Q Steering, braking, parking—does the car really do everything?
A When you engage the self-driving mode, the car really drives for you. The technology is still in development, so for now we ask our operators to be attentive to what’s going on—in the cars and on the road.

We want to learn all we can from each test ride. That said, having the car drive in beautiful places, like the trip we took around Lake Tahoe, is a lot of fun. Eventually, people will be able to make much better use of their time in the car.

Q How long before most cars on the road drive themselves?
A It will take some time, but it’s telling that even traditional automakers are looking at developing more autonomous features. Safety is a big motivator.

Q What about liability? Who’s responsible in a crash—the driver or the car?
A These are important questions. Lawmakers are already working on proper legal and safety frameworks.

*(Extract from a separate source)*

Calculated properties

binary-encounter-Bethe (BEB) theory on Hartree-Fock orbitals with an ωB97M-V threshold run on gaseous As(NMe2)3, name: tris(dimethylamino)arsine (remark: not checked against measurements) finished: total electron impact ionisation cross-section at 50 eV = 25.1 Å², total electron impact ionisation cross-section at 70 eV = 26.7 Å², total electron impact ionisation cross-section at 100 eV = 26.1 Å², total electron impact ionisation cross-section at 200 eV = 20.7 Å², total electron impact ionisation cross-section at 500 eV = 12.1 Å², total electron impact ionisation cross-section at 1000 eV = 7.32 Å²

Q Can a car that’s smart enough to navigate by itself express road rage?
A That’s the beauty of a self-driving car. It’s never erratic. It’s never tired or impatient. And when cars are driving more efficiently, hopefully there will be less road rage.

Q Did you grow up wanting to make cars that can drive themselves?
A It wasn’t too much of a leap for me. I’ve always been curious. I built a lot of things, especially out of Legos. I remember being most proud of my transforming robots.